5 Post author: Gunnar_Zarncke 08 December 2014 02:33PM

An exact mapping between the Variational Renormalization Group and Deep Learning by Pankaj Mehta, David J. Schwab

Deep learning is a broad set of techniques that uses multiple layers of representation to automatically learn relevant features directly from structured data. Recently, such techniques have yielded record-breaking results on a diverse set of difficult machine learning tasks in computer vision, speech recognition, and natural language processing. Despite the enormous success of deep learning, relatively little is understood theoretically about why these techniques are so successful at feature learning and compression. Here, we show that deep learning is intimately related to one of the most important and successful techniques in theoretical physics, the renormalization group (RG). RG is an iterative coarse-graining scheme that allows for the extraction of relevant features (i.e. operators) as a physical system is examined at different length scales. We construct an exact mapping from the variational renormalization group, first introduced by Kadanoff, and deep learning architectures based on Restricted Boltzmann Machines (RBMs). We illustrate these ideas using the nearest-neighbor Ising Model in one and two-dimensions. Our results suggests that deep learning algorithms may be employing a generalized RG-like scheme to learn relevant features from data.

To me this paper suggests that deep learning is an approach that could be made or is already conceptually general enough to learn everything there is to learn (assuming sufficient time and resources). Thus it could already be used as the base algorithm of a self-optimizing AGI. 

Comments (9)

Comment author: IlyaShpitser 08 December 2014 05:47:06PM *  8 points [-]

[ meta comment about deep NNs and ML: they are very impressive predictors, but please beware of hype, AI and now machine learning is sort of hype prone, culturally. I actually think statistics culture is superior to machine learning culture about this. ML and statistics are ultimately about the same topic: drawing conclusions from data intelligently. ]

Comment author: V_V 08 December 2014 04:19:48PM 1 point [-]

This suggests that deep learning is an approach that could be made or is already conceptually general enough to learn everything there is to learn (assuming sufficient time and resources). Thus it could already be used as the base algorithm of a self-optimizing AGI.

The paper is interesting, but I don't think that the authors make this claim or that this claim is suggested by the paper.

Comment author: Gunnar_Zarncke 08 December 2014 05:42:25PM 0 points [-]

Agreed. This suggestion is made by me.

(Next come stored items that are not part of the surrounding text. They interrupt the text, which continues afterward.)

ordered Zr₀.₇₅Hf₀.₂₅O₂ (space group P-4m2, #115), -1.5% isotropic strain within the (110) plane by DFT (PBEsol) -> theoretical min. direct gap 4.038 eV
LaBiAl₂O₆ (space group P-3m1, #164) by HSE06@PBE -> theoretical min. direct gap 3.853 eV
Cr₃AlN (space group Pm-3m, #221), at the lattice parameters of Cr₃GaN by r2SCAN meta-GGA -> net spin moment 1.13 μB/atom
Ta3Si5 (space group P4/mmm), at 15 GPa by r2SCAN+rVV10 -> DOS within ~0.2 eV of EF 0.696 states/eV per atom
BiSbTe3 (space group R3m), at 4.5 GPa by PBE+D3(BJ) -> theoretical electronic band gap 0.00 eV
YGaO₃ (space group C2/m, #12) by DFT (PBEsol) (remark: doubtful) -> directionally averaged hole effective mass (harmonic mean) 1.938 m₀
AlIn (space group P-6m2) by DFT (PBEsol) -> D_calc 5.518 g/cm^3, average nearest-neighbor distance ⟨dNN⟩ 3.098 Å, unit-cell parameter a 3.098 Å, lattice parameter c 5.134 Å, average of the 12 shortest interatomic distances from the In site 3.113 Å
CuBiNH (space group R3m, #160) by rev-vdW-DF2 -> atomic volume 13.8 Å³/atom
ordered InSe₀.₅S₀.₅, two-dimensional structure by PBE+D3 -> directionally averaged hole effective mass (harmonic mean) 3.942 m₀
In5Sn (space group R32) by PBE+D3(BJ) -> DOS within ~0.2 eV of EF 0.515 states/eV per atom
Ge2N2O (space group Cmc21), +2.4% uniaxial strain along [001], other dimensions held by DFT (PBE) -> me* 0.31 m₀
In₃GaP₂As₂ (space group Cm, #8), under uniaxial strain of -1% in the [010] direction by HSE06@PBE -> theoretical min. direct gap 0.827 eV
LiPd2Cu (space group Fm-3m), on the lattice of LiPd2Ge by DFT (PBE) (remark: doubtful: differences from other cells or methods may come from unequal k-meshes, smearings or other settings; without LO-TO splitting) -> highest phonon wavenumber at q = 0 (without LO–TO splitting) 357 cm-1
Mn₆SSe₄Te (space group P3m1, #156) by PET-OMat-S (machine-learned potential) -> enthalpy of formation -0.34 eV per atom
scandium monotelluride (ScTe) (space group P6₃/mmc, #194) by DFT (PBEsol) -> atomic volume 24.4 Å³/atom [measured: volume = 24.71 Å³/atom (293 K, diffraction)]
TaNb₂Mn₃B₃ (space group Pmma, #51) by DFT (PBE) -> enthalpy of formation -0.56 eV per atom
wurtzite CdTe (space group P63mc) by DFT (PBE) -> elastic tensor component C33 63.47 GPa, elastic tensor component C44 11.32 GPa, Poisson's ratio from the Hill-averaged bulk and shear moduli 0.333, isotropic aggregate VP 3.104 km s⁻¹, polycrystalline transverse sound velocity 1.553 km s⁻¹, Debye temperature from elastic constants 157.2 K [measured: CdTe (phase not stated): Debye temperature = 158 K (bulk value); CdTe (zincblende, F-43m): Poisson's ratio = 0.41, longitudinal speed of sound = 3.4 km/s (300 K), transverse speed of sound = 1.7 km/s (300 K)]
GeSnO2 (space group P4mm) by r2SCAN meta-GGA -> atomic volume 15.9 Å³/atom
ordered Sc₀.₇₅Ga₀.₂₅N (space group C2/m, #12), under 6 GPa by SevenNet-l3i5 (machine-learned potential) -> atomic volume 10.9 Å³/atom
lead bromide (PbBr₂) (space group P6₃mc, #186) by HSEsol -> theoretical electronic band gap 3.29 eV [measured: PbBr2 (Pnma): optical gap = 3.93 eV (8 K, two-photon excitation spectroscopy)]
WSeTe, two-dimensional structure, under an in-plane biaxial strain of +2.4% by DFT (PBE) -> theoretical min. direct gap 1.045 eV
MgZnSn₂O₆ (space group R3, #146) by PW91+U (remark: doubtful) -> directionally averaged hole effective mass (harmonic mean) 2.771 m₀
TaWN₂ (space group Imm2, #44), +0.5% isotropic strain within the (001) plane by PET-MAD-S 1.6 (machine-learned potential) -> ΔE vs. the undeformed cell 0.937 meV per atom, mean in-plane stress (negative in compression) 2.869 GPa
Zr₄Co₇Ge₆ (space group Im-3m, #229) by DFT (PBE) -> DOS within ~0.4 eV of EF 0.508 states/eV per atom
ordered Hg₀.₅Zn₀.₅S (space group P3m1, #156), under 3 GPa by r2SCAN meta-GGA -> me* 0.12 m₀
platinum diarsenide (PtAs₂) (space group P-3m1, #164) by PBE+D3(BJ) -> enthalpy of formation -0.18 eV per atom [measured: PtAs2 (Pa-3): formation enthalpy = -176 kJ/mol, or -0.607 eV per atom (give or take 0.051, at 298 K, from decomposition pressures by torsion effusion)]
Hf₃TiVN₅ (space group Imm2, #44), under uniaxial strain of -1% in the [010] direction by DFT (PBEsol) (remark: doubtful) -> DOS within ~0.2 eV of EF 0.536 states/eV per atom
In₂CuSn (space group P3m1, #156) by PET-OMat-S (machine-learned potential) (remark: doubtful: it relaxed to a cell whose proportions differ from the given one's by over 8%) -> enthalpy of formation 0.09 eV per atom
Tl₃Cr₂SbO₆ (space group C2/m, #12) by PBE+U -> unit-cell parameter a 5.473 Å, cell length b 9.473 Å, lattice parameter c 7.748 Å, β (conventional cell) 103.6 degrees
Ga₄PAs₂Sb (space group R3m, #160) by GFN1-xTB (tight binding) -> atomic volume 24.8 Å³/atom
TiRuO₄ (space group P-42₁m, #113), +1% isotropic strain within the (100) plane by MACE-MPA-0 (machine-learned potential) -> atomic volume 10.9 Å³/atom
V2CO (space group R-3m), +2% biaxial strain in the (0001) plane by DFT (PBE) -> atomic volume 9.6 Å³/atom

First-principles data

| Compound | Space group | Case | Method | Remark | Result |
|---|---|---|---|---|---|
| Zr9V4S | Cmcm, #63 | Zr 3d XPS peak, reference: zirconium, in space group 194 | r2SCAN meta-GGA | - | electron binding energy with the Fermi level taken as zero 178.57 eV; BE shift -0.23 eV; initial-state component of the XPS chemical shift -0.24 eV; screening contribution to the core-level shift 0.01 eV |
| NZP-type RbTi2(PO4)3 | - | - | r2SCAN meta-GGA | - | hole Fröhlich coupling constant 4.50; hole-polaron binding energy E_b 414 meV; mean LO phonon frequency ω_LO 86 meV |
| BaV6O11 | Cmcm, #63 | - | r²SCAN+U and HSE06 | - | highest polar LO phonon frequency 740 1/cm |
| Ba(OH)2·H2O | Pmc21 | holes | HSE06+SOC | - | Seebeck coefficient at 900 K and a carrier concentration of 1e+18 cm⁻³ 867 μV K⁻¹; Seebeck coefficient at 900 K and a carrier concentration of 1e+19 cm⁻³ 668 μV K⁻¹; Seebeck coefficient at 900 K and a carrier concentration of 1e+20 cm⁻³ 470 μV K⁻¹; Seebeck coefficient at 900 K and a carrier concentration of 1e+21 cm⁻³ 272 μV K⁻¹ |
| AgGaAl4S8 | P-42m, #111 | - | r2SCAN meta-GGA | - | maximum Pockels coefficient r_max 1.52 pm/V; (n³r)_max 16.3 pm/V; maximum electro-optic figure of merit n³r/ε (ε along the field) 2.20 pm/V |
| EuHfS3 | Pnma | at 600 K | r2SCAN meta-GGA | - | Λ_median of heat-carrying phonons 8.5 nm; median heat-carrier speed 2.1 km s⁻¹; median heat-carrier lifetime 4.8 ps |
| Mn2PtS6 | C2/m, #12 | evaluated at temperature T = 300 K | r²SCAN+rVV10 | - | 3rd-order/2nd-order force ratio in percent for thermal displacements with classical statistics 16; percentage of the inverse lifetime of heat-carrying phonons due to four-phonon collisions 6; off-diagonal contribution to lattice thermal conductivity in percent 0.00 |
| monoclinic Ba2BiSbO6 | - | - | r2SCAN meta-GGA | - | heat of formation -2.24 eV/atom |
| LaAgSnSe3 | P2_1/m, #11 | evaluated at temperature T = 300 K | r²SCAN+rVV10 | - | upper cut-off frequency enclosing 50% of the integrated spectral thermal conductivity κ(ω) 26 1/cm; upper cut-off frequency enclosing 90% of the integrated spectral thermal conductivity κ(ω) 111 1/cm |
| Cs3Fe2S4 | Pnma, #62 | - | r²SCAN+rVV10 | - | average vibrational frequency of the cesium atoms 61 1/cm; average vibrational frequency of the iron atoms 198 1/cm; average vibrational frequency of the sulfur atoms 213 1/cm |
| NiPd3S4 | P4_2/m, #84 | - | r2SCAN meta-GGA | - | static relative permittivity 20.7 |
| SrY2Si2S8 | Cc, #9 | conduction-band electrons | r²SCAN+SOC | The electrons are so heavy that they may hop rather than move in bands, which the calculation assumes | Seebeck coefficient at room temperature and a carrier concentration of 1e+18 cm⁻³ -691 μV K⁻¹; Seebeck coefficient at room temperature and a carrier concentration of 1e+19 cm⁻³ -493 μV K⁻¹; Seebeck coefficient at room temperature and a carrier concentration of 1e+20 cm⁻³ -295 μV K⁻¹; Seebeck coefficient at room temperature and a carrier concentration of 1e+21 cm⁻³ -102 μV K⁻¹ |
| Ba2Cu2ThSe5 | C2/m, #12 | evaluated at temperature T = 300 K | r²SCAN+rVV10 | - | upper cut-off frequency enclosing 50% of the integrated spectral thermal conductivity κ(ω) 36 1/cm; upper cut-off frequency enclosing 90% of the integrated spectral thermal conductivity κ(ω) 69 1/cm |
| ZnGaAlO4 | Imma, #74 | conduction-band electrons | HSE06+SOC | - | Seebeck coefficient at room temperature and a carrier concentration of 1e+18 cm⁻³ -348 μV K⁻¹; Seebeck coefficient at room temperature and a carrier concentration of 1e+19 cm⁻³ -163 μV K⁻¹; Seebeck coefficient at room temperature and a carrier concentration of 1e+20 cm⁻³ -45 μV K⁻¹ |
| GdY3V4O16 | C222, #21 | - | r2SCAN meta-GGA | without LO-TO splitting | highest-frequency Γ mode without LO–TO splitting 916 1/cm |
| SrCoAs2O7 | P2_1/c, #14 | - | r²SCAN+U | without LO-TO splitting | highest-frequency Γ mode without LO–TO splitting 901 1/cm |
| V2B3 | Cmcm, #63 | - | r2SCAN meta-GGA | - | intrinsic resistivity at 300 K 13.0 μΩ·cm |
| Cu2CdSnSeS3 | Cm, #8 | conduction-band electrons | HSE06+SOC | - | Seebeck coefficient at 900 K and a carrier concentration of 1e+18 cm⁻³ -392 μV K⁻¹; Seebeck coefficient at 900 K and a carrier concentration of 1e+19 cm⁻³ -209 μV K⁻¹; Seebeck coefficient at 900 K and a carrier concentration of 1e+20 cm⁻³ -83 μV K⁻¹ |
| gold(I) chloride | I4_1/amd, #141 | p-type conduction | HSE06+SOC | - | Seebeck coefficient at 600 K and a carrier concentration of 1e+18 cm⁻³ 533 μV K⁻¹; Seebeck coefficient at 600 K and a carrier concentration of 1e+19 cm⁻³ 338 μV K⁻¹; Seebeck coefficient at 600 K and a carrier concentration of 1e+20 cm⁻³ 164 μV K⁻¹; Seebeck coefficient at 600 K and a carrier concentration of 1e+21 cm⁻³ 66 μV K⁻¹ |
| K3AuGe4 | Pmmn, #59 | p-type conduction | HSE06+SOC | - | Seebeck coefficient at room temperature and a carrier concentration of 1e+18 cm⁻³ 579 μV K⁻¹; Seebeck coefficient at room temperature and a carrier concentration of 1e+19 cm⁻³ 380 μV K⁻¹; Seebeck coefficient at room temperature and a carrier concentration of 1e+20 cm⁻³ 182 μV K⁻¹; Seebeck coefficient at room temperature and a carrier concentration of 1e+21 cm⁻³ 54 μV K⁻¹ |
| gold(I) sulfide | Pn-3m, #224 | Au 4f7/2 XPS peak | HSE06 hybrid DFT | - | E_B referred to the valence-band maximum (VBM) 82.06 eV |
| BaSi2As2 | P4_2mc, #105 | - | r2SCAN meta-GGA | - | orientationally averaged static dielectric constant ε(0) 16.6; mean energy ⟨ħω⟩ of the polar phonon modes 18 meV; ⟨ħω_ph⟩ 25 meV |
| Cu2MgSiTe3S | Cm, #8 | - | HSE06 hybrid DFT | - | optical dielectric constant 7.55; optical index n 2.75; birefringence 0.162; electronic zero-frequency reflectivity R(0) 0.218; electronic polarizability 32.6 Å³ per formula unit |
| Mg2Ni2Ta2O9 | P-3c1, #165 | - | r²SCAN+U | - | magnetic moment per atom 0.00 μB/atom |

I will clarify this in the post.

Comment author: Punoxysm 08 December 2014 05:44:40PM *  1 point [-]

could be made or is already conceptually general enough to learn everything there is to learn

Universality of neural networks is a known result (in the sense: A basic fully-connected net with an input layer, hidden layer, and output layer can represent any function given sufficient hidden nodes).

Comment author: skeptical_lurker 10 December 2014 12:13:24AM 1 point [-]

Nitpick: Any continuous function on a compact set. Still, I think this should include most real-life problems.

Comment author: Gunnar_Zarncke 08 December 2014 05:46:52PM 0 points [-]

Universality of functions: Yes (inefficiently so). But the claim made in the paper goes deeper.

Comment author: Punoxysm 08 December 2014 08:55:55PM 0 points [-]

Can you explain? I don't know much about renormalization groups.

Comment author: Gunnar_Zarncke 08 December 2014 09:31:59PM 0 points [-]

The idea behind RG is to find a new coarse-grained description of the spin system where one has “integrated out” short distance fluctuations.

Physics has lots of structure that is local. 'Averaging' over local structures can reveal higher level structures. On rereading I realized that the critical choice remains in the the way the RG is constructed. So the approach isn't as general as I initially imagined it to be.

Comment author: Luke_A_Somers 08 December 2014 05:15:18PM 1 point [-]

This is looking back at existing AI work and noticing a connection. I don't know that the AI folks have much to learn from the renormalization group, unless they happen to be leaving fundamental symmetries around unexploited.